Even seemingly low-level properties, such as position are not simply detected; an object’s perceived position can appear radically shifted from its retinotopic position (Cavanagh & Anstis, 2013; De Valois & De Valois, 1991; Ramachandran & Anstis, 1990; Tse & Hsieh, 2006). In particular, when the internal grating of a peripherally moving Gabor patch drifts in a direction orthogonal to its envelope’s path, an observer perceives the Gabor’s trajectory to be tilted in the direction of the internal drift. Such a doubly drifting Gabor might appear to be moving in a direction 45 degrees offset from its actual path. This illusion has been known variously as the infinite regress illusion (Tse & Hsieh, 2006), the curveball illusion (Gurnsey & Biard, 2012; Shapiro, Lu, Huang, Knight, & Ennis, 2010; Kwon, Tadin, & Knill, 2015; Ueda, Abekawa, & Gomi, 2018), and the double-drift illusion (Cavanagh & Tse, 2019; Lisi & Cavanagh, 2015; Liu, Tse, & Cavanagh, 2018; Liu, Yu, Tse, & Cavanagh, 2019). Here, we will use the latter name.

The double-drift illusion allows a dissociation of perceived and physical locations. By “perceived position” we mean where an object appears to be in the world as consciously experienced by the observer. By “physical position” or “veridical position” we mean the position of the object in the world or the stimulus on the screen. The visual system generally represents object positions correctly—namely, we see them at their physical location in the world, but illusions like the double-drift can induce differences between physical positions and perceived positions.
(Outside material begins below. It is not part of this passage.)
Calculated properties

zinc blende GeSi, Re at the Si position (Re(Si)) by HSE06 hybrid DFT (remark: unreliable, as a larger cell changes the relaxation energy greatly) → average phonon energy ⟨ħω⟩ for electron trapping at a defect of charge 0 32 meV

In this study, we used the double-drift illusion to induce large differences between perceived and physical positions in order to investigate whether attentional tracking operates over perceptual or physical position representations. Recent results have ruled out early visual cortex as the origin of the double-drift illusion (Cavanagh & Tse, 2019; Liu et al., 2018) and even suggest that it might arise outside of visual cortex entirely, perhaps in frontoparietal regions (Liu et al., 2019).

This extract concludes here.